Using the passage on acceleration due to gravity, list every numerical value that has a unit, and give what each value measures.

• _Excerpted passage_:

┄┄┄┄┄┄

Subsection 6.1.1 Acceleration Due to Gravity, \(g\)

From Newton’s II law of motion, when an external unbalanced force acts on an object, it will give an acceleration \(a\) to that object, that is, \(F = ma\text{.}\) But, if the gravitational force is acting on the body near the surface of the earth, then the body experiences the acceleration \(g\) for a freely falling body. This force is called weight of the body, \(w = mg\text{.}\) Hence,
\begin{equation*}
F=mg=G\frac{Mm}{R^{2}} \quad \Rightarrow\quad g=\frac{GM}{R^{2}}
\end{equation*}
Where \(M, \quad m,\) and \(R\) are the mass of earth, mass of a body on the surface of the earth, and the radius of the earth, respectively. The shape of earth is not a perfect sphere, rather, it is an oblate spheroid. That is, the radius of the earth at the equator \(R_{eq}\) is slightly greater than the radius of the earth at the poles \(R_{pol}\) as shown in Figure 6.1.1. Hence the value of \(g\) varies slightly with latitude on the surface of the earth as \(g \varpropto \frac{1}{R^{2}},\) since G and M are constants. The value of
\begin{equation*}
R_{pol}=6.356\times10^{6}m, \quad R_{eq} = 6.378\times10^{6}m,
\end{equation*}
The mean value of \(R = 6.371\times10^{6}m.\) Even though the variation in the radius of the earth seems quite small, the variation in the acceleration due to gravity on the earth goes from as low as \(9.78 m/s^{2}\) at the equator to as high as \(9.83 m/s^{2}\) at the north Pole.

┄┄┄┄┄┄

• _Supplied records_:
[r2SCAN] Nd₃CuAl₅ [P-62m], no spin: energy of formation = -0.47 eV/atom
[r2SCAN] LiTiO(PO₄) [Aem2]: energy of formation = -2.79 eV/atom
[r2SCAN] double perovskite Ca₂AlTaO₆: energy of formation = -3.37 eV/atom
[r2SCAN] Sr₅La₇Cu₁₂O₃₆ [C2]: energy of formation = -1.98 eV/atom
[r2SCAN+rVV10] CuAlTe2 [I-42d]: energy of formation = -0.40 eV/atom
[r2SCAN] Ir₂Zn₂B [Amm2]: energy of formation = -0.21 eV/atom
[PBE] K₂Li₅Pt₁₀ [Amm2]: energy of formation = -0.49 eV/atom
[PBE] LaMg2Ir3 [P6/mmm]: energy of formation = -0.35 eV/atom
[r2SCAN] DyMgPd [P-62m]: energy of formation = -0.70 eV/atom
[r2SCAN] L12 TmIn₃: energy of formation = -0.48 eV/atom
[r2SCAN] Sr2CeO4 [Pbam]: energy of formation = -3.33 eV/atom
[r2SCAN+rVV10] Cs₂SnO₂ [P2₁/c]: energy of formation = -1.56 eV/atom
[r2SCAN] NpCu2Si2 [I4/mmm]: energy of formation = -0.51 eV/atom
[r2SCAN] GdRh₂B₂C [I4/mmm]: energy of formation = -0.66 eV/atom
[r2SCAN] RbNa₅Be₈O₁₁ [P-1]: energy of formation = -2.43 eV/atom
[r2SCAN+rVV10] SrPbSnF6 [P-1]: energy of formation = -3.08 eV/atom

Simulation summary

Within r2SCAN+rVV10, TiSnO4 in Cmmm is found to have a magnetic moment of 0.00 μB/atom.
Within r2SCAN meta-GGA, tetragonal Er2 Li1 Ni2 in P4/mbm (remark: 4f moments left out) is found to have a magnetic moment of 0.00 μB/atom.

┄┄┄┄┄┄

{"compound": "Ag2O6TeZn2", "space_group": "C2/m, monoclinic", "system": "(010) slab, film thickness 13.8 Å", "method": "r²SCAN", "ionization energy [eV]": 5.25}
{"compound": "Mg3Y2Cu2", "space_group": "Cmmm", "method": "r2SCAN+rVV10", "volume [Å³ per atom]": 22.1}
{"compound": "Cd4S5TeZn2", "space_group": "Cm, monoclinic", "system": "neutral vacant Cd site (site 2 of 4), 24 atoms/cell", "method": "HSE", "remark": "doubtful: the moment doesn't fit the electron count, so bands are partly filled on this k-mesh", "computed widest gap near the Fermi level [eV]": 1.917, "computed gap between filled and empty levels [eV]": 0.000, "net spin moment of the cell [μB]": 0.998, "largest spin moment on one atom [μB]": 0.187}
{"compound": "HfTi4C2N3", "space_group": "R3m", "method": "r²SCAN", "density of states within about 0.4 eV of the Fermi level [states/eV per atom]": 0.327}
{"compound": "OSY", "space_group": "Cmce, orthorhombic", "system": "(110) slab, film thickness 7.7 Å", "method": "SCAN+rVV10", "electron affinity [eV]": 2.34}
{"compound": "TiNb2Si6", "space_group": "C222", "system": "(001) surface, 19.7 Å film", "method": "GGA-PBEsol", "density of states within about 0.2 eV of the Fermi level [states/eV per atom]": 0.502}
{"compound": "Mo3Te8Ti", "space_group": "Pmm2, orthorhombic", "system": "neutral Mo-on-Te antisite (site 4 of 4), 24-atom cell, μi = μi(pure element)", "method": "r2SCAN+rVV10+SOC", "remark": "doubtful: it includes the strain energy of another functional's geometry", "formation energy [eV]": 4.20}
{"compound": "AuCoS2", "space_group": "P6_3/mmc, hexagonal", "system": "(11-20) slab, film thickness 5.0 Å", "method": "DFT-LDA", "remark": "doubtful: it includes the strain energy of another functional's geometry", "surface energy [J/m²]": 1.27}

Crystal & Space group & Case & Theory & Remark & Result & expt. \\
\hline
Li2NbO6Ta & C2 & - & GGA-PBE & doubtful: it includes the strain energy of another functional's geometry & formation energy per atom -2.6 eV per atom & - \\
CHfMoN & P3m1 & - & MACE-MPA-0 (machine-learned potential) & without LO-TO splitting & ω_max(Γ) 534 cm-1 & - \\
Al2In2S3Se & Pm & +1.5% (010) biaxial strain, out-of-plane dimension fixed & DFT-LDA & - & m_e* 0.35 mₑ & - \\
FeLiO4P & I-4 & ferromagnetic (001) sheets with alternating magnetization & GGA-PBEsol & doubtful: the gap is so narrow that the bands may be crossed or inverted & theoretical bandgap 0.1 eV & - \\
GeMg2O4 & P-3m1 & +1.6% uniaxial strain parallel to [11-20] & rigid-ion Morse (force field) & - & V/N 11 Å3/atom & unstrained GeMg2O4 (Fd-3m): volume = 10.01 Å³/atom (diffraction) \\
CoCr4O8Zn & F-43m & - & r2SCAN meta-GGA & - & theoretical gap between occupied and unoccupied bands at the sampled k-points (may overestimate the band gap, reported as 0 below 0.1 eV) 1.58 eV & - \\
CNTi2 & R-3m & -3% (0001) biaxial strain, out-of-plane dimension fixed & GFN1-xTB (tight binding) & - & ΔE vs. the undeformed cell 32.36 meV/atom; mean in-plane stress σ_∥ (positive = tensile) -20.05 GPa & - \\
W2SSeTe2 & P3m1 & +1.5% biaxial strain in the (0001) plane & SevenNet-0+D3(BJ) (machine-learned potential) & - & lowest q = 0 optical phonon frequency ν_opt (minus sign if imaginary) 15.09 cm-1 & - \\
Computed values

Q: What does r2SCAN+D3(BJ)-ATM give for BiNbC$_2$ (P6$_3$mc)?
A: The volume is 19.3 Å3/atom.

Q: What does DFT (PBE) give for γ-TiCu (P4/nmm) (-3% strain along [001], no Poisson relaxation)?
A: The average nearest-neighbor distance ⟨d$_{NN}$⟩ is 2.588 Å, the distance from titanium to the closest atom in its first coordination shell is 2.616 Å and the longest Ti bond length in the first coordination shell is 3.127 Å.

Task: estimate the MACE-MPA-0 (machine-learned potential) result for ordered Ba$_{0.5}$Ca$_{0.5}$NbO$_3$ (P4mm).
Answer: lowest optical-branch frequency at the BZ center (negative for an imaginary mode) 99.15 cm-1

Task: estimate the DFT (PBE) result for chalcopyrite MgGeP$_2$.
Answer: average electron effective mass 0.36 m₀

┄┄┄┄┄┄

• _Result for this exercise_:
- 6.356 × 10⁶ m: the radius of the earth at the poles
- 6.378 × 10⁶ m: the radius of the earth at the equator
- 6.371 × 10⁶ m: the mean radius of the earth
- 9.78 m/s²: the acceleration due to gravity at the equator
- 9.83 m/s²: the acceleration due to gravity at the north Pole